[DISCUSS]Introduce RISC-V Vector/Matrix extension

Hi @zhupijuan_lkl

Permit few mentions, strictly w.r.t the RVV 0.7.1 LLVM unsupportedness issue.

@tqchen @cbalint13 Based on discussions from the community and your suggestions, I plan to handle the RISC-V vector/matrix extensions as follows:

As intro, I may repeat the issues of RVV 0.7.1 (all major ASIC HW out there are 0.7.1):

  • Currently T-Head & Sophon ASIC expose older RVV 0.7.1 specs.

  • LLVM does not support RVV 0.7.1, but only the 1.0.0 spec.

  • See the RVV version support of LLVM (implicit exposure via clang):

    $ rpm -q clang
    clang-18.1.0~rc4-2.fc41.x86_64
    
    $ clang --target=riscv64-unknown-elf -print-supported-extensions | grep "'V'"
    clang version 18.1.0 (Fedora 18.1.0~rc4-2.fc41)
        v 1.0       'V' (Vector Extension for Application Processors)
    
  • Another issue of T-Head ASIC implementations (e.g TH1520) is the expensiveness of vsetvli.

  1. For the vector extension, we will still perform scheduling for fixed-length vectors and use tensorize for general vector processing. To support the variable-length vector registers and operations specific to RISC-V vector, we will convert vector expression into load + op + store in the vectorizeloop pass. The load/store operations will use a variable-length style, with the specific length passed through vl, that is, tir.Var. Finally, based on the existing LLVM codegen, we will implement an LLVM codegen for RISC-V to handle special cases (codegen_riscv.cc).

We clearly will be not able to invoke vl.xxx LLVM-IR for RVV 0.7.1 spec. To aleviate it we can still emmit RVV 0.7.1 LLVM-IR using ideas form this hardcoding llvm-ir generator.

Now you mention that special cases (like RVV 0.7.1) to be handled in codegen_riscv.cc, but it also can be handled at code emmision time from TOPI’s tensorize _impl() , and here the context of init/load/store can be even better be catched.

A sketch on the advantage to add it to the TOPI tensorizer _impl() part:

I am not sure if we can capture the distinctions of these three steps (requiring expensive vsetvli contex switches) elegantly at the codegen_riscv.cc time versuos from the TOPI tensorizer.

@zhupijuan_lkl Q: How you see this alternative instead of your codegen_riscv.cc proposal ?

  1. For the matrix extension, considering that LLVM’s support for matrix is still not complete, I plan to adopt the following approach:
  • For algorithm scheduling, since the matrix extension mainly accelerates conv/gemm operations, tensor layout transformations and alignment are typically performed during the scheduling of these cases. Therefore, during layout transformation, we will perform padding to ensure that the tensor shapes meet the requirements for subsequent tiling, thereby addressing the issue of tail blocks.
  • For instruction generation, we will still use tensorize to perform computations on tiled blocks, but the tensorize intrinsics will be inserted directly as LLVM IR. Specifically, we will wrap the matrix extension intrinsics in a C implementation of a micro-kernel, then use Clang to compile it into LLVM IR, and finally insert this LLVM IR into the tensorization code.

The initiative for the matrix extension is very nice, just as-is, I see it as a let’s move forward with it.

  • LLVM also have special upstream support for T-Head many kind of extensions .
  • Thus, we could also look at LLVM’s possible calls from LLVM-IR directly:
$ clang --target=riscv64-unknown-elf -print-supported-extensions | grep xtheadvdot
 xtheadvdot   1.0    'xtheadvdot' (T-Head Vector Extensions for Dot)

Looking forward to your more suggestions, Thanks!

If this is a draft in need to be promoted I put my +1 vote to go forward with your proposal as-it-is now, and will try help your efforts within the PR reviewing times on this topic.

Thanks again @zhupijuan_lkl for your efforts here !

________________________________________

What you are asked to do
Using the forum post on the RISC-V vector/matrix extension, answer these short questions.
(a) Which version of the RVV spec does LLVM support?
(b) In which pass will vector expressions be converted into load + op + store?
(c) Which tool will compile the C implementation of the micro-kernel into LLVM IR?

Exercise data
________________________________________

# Learned estimates of DFT results (not first-principles results)

Calculations on monoclinic bismuth trisulfide(100) surface (space group C2/m, monoclinic) (from the bulk band edges) with ML-r²SCAN+rVV10 yield an IP of 5.80 eV. With ML-r²SCAN+rVV10, we obtain for monoclinic lithium cyanate(10-1) surface (space group P21/m, monoclinic) (from the bulk band edges) an IP of 6.51 eV. With ML-HSE06, we obtain for the (0001) surface of Nb3Br8 (space group P-3m1) (from the bulk band edges) an IP of 5.07 eV. Calculations on monoclinic Sc3O5(102) surface (space group P21/c, monoclinic) (from the bulk band edges) with ML-r²SCAN yield an IP of 6.38 eV. With ML-r²SCAN, we obtain for triclinic ZrGa2Ge2WO12(011) surface (space group P-1, triclinic) (from the bulk band edges) an IP of 8.21 eV. With ML-r²SCAN, we obtain for orthorhombic SrBaGe(101) surface (space group Pnma, orthorhombic) (from the bulk band edges) an IP of 2.43 eV. Calculations on tetragonal GaZn2CuTe4(101) surface (space group I-42m, tetragonal) (from the bulk band edges) with ML-HSE06 yield an IP of 5.37 eV. Calculations on monoclinic Sr2O4(11-1) surface (space group C2/m, monoclinic) (from the bulk band edges) with ML-r²SCAN yield an IP of 4.50 eV. Calculations on the (011) surface of NaLi2AlO3 (space group Pnma) (from the bulk band edges) with ML-r²SCAN yield an IP of 4.76 eV. Calculations on tetragonal zinc selenate(130) surface (space group I41/a, tetragonal) (from the bulk band edges) with ML-HSE06 yield an IP of 9.69 eV. With ML-HSE06, we obtain for orthorhombic Nb2MgSe4(100) surface (space group Pnnm, orthorhombic) (from the bulk band edges) an IP of 3.65 eV. Calculations on monoclinic Ru2MgSr6O12(20-1) surface (space group C2/m, monoclinic) (from the bulk band edges) with ML-HSE06 yield an IP of 4.44 eV.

________________________________________

Task output
(a) 1.0.0
(b) The vectorizeloop pass
(c) Clang